In the current market downturn, its always good to stock up on STI ETF's. You know, chuck your money at ETF's, do nothing and wait, collect dividends.
There are a couple of Singapore ETF's currently in the market, but I guess the one that is most well known would be State Streets SPDR ETF (can be found under the ticker STI ETF on any brokerage site) But how well do you know what you are chucking your cash into when you buy these ETF's, and what should you look out for? Or are you anyhow investing again?
1) Its components
The STI itself is dominated by a few large cap stocks, which then negates the benefits of buying into the ETF. By looking at its holdings, 50% of its returns in going to depend on how bullish you are on DBS, Singtel, UOB and OCBC. If you already have these stocks in your portfolio, there would not be much of a point to buy the ETF
2) Its sector weightage
To put it more clearly, buying ETF's means you are bullish on banks, telecos, property and the Jardine group.
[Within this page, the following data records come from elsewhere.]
Simulation summary

SevenNet-0 (machine-learned potential) run on Cs2Pb2Br3Cl3 [R-3m], +2% equibiaxial strain in (0001) finished: energy relative to the unstrained cell = 2.194 meV/atom, mean in-plane stress, positive in tension = 0.429 GPa
SCAN run on Te2SeO9 [P-3m1], at 12 GPa finished: theoretical band gap = 0.00 eV
PET-OMat-S (machine-learned potential) run on Sr2HgP2 [Ibam] finished: volume = 27.9 Å³/atom
PET-OMat-S (machine-learned potential) run on CeYCo4Si4 [C2/m], -2% equibiaxial strain in (001) finished: energy relative to the unstrained cell = 10.42 meV/atom, mean in-plane stress, positive in tension = -5.775 GPa
PET-OMat-S (machine-learned potential) run on MgNiTi4O8 [F-43m] finished: longitudinal speed of sound in a polycrystal = 7.269 km/s, transverse speed of sound in a polycrystal = 3.588 km/s, elastic Debye temperature = 536.8 K
r2SCAN+rVV10 run on zinc-blende gallium nitride finished: bulk modulus = 195 GPa; vs experimental value: GaN (hexagonal, P63mc): bulk modulus = 188 GPa
DFT-LDA run on LiAlBr4 [Cmmm] finished: energy of formation = -1.52 eV/atom
DFT (PBE) run on WSiO4 [I-4m2] (remark: doubtful) finished: hole mass (harmonic mean over directions) = 2.348 m_e
GFN1-xTB (tight binding) run on GaB5N6 [P-62m], -2.4% equibiaxial strain in (11-20) (remark: doubtful: it relaxed to a cell whose proportions differ from the given one's by over 8%) finished: theoretical smallest direct gap = 2.610 eV
MACE-MPA-0 (machine-learned potential) run on PtNiSi [F-43m], P = 2.5 GPa finished: lowest optical phonon at the zone centre (negative if imaginary) = 145.2 cm⁻¹
rev-vdW-DF2 run on In3Au5O4 [Cm] finished: density of states within about 0.4 eV of the Fermi level = 0.166 states/eV per atom
PET-OMat-S (machine-learned potential) run on Ca6N2SbAs [Fm-3m], -2.4% biaxial strain in the (110) plane finished: volume = 21.6 Å³/atom
DFT (PBE) run on Ti3Si3N8 [Pm] finished: theoretical band gap = 1.76 eV
r2SCAN meta-GGA run on PtCoO2 [R-3m], +3% uniaxial strain along [0001] (remark: doubtful) finished: density of states within about 0.2 eV of the Fermi level = 0.188 states/eV per atom
DFT (PBE) run on HfZrNb2O8 [P2/m], -1.5% uniaxial strain along [010] finished: longest distance from Nb to its first shell of neighbours = 2.186 Å, mean transverse strain = 0.625 %
DFT (PBE) run on Zr2Se3Te, sheet finished: electron affinity = 5.35 eV
GFN1-xTB (tight binding) run on rock-salt silicon carbide [Fm-3m], under uniaxial strain of +2.4% in the [111] direction (remark: without LO-TO splitting) finished: top optical phonon = 275 cm-1; vs experimental value: unstrained SiC (3-layer polytype, F-43m): highest zone-centre phonon = 795 cm⁻¹ (Raman)
r2SCAN+rVV10 run on Mg14ZnSb [P-6m2] finished: theoretical band gap = 0.00 eV
DFT (PBEsol) run on Ba2NiMoO6 [Fm-3m], on the lattice of Sr2NiMoO6 finished: mean distance to the nearest neighbour = 2.085 Å, mean distance from the Ba site to its 12 nearest neighbours = 2.760 Å
PW91 run on HfZrVSe6, nanosheet, +2% in-plane biaxial strain finished: work function = 5.48 eV
GFN1-xTB (tight binding) run on InGaN2 [P3m1], under +3.6% shear between [0001] and [1-100] finished: lowest optical phonon at the zone centre (negative if imaginary) = 78.44 cm⁻¹
MACE-MPA-0 (machine-learned potential) run on KLiTa2O6 [R32] (remark: without LO-TO splitting) finished: top optical phonon = 907 cm-1
DFT (PBE) run on SnGeSi2O8 [R3m] finished: mean electron mass = 0.51 m_e
DFT (PBE) run on InAl4P5 [R3m], -3% uniaxial strain along [0001] finished: lattice constant a = 3.980 Å, lattice constant c = 47.05 Å, density = 2.914 g/cm³, mean distance to the nearest neighbour = 2.366 Å, shortest distance from Al to its first shell of neighbours = 2.332 Å, longest distance from Al to its first shell of neighbours = 2.405 Å
r2SCAN meta-GGA run on TiZr2O6 [Immm], P = 3 GPa finished: theoretical band gap = 2.15 eV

If you think there are risks in each sector, e.g banks with slowing loan growth, telcos with the 4th operator, property with the cooling housing and china market, and jardine's slowing consumer discretionary growth, then the ETF may not be suitable
3) Total expense ratio
There's actually a hidden cost to buying ETF which is in the total expense ratio that comes to 0.3% for STI ETF. Its still way lower than those charged by mutual funds and a mini plus side is that its taken out of the dividend distribution so you don't actually physically pay the etf every year
It pays a 3.3% dividend yield, so even if the index gets stuck around the 2800 level, you still get a healthy yield that can handily beat your fixed d, cpf and government bonds.
In conclusion, ETF's are a good thing to have if you don't have any exposure to banks/telcos in Singapore and can't decide what to buy in a downturn. Just chuck your cash in there (even better if you use dollar cost averaging), sit back, wait it out and get 3.3% a year in dividends.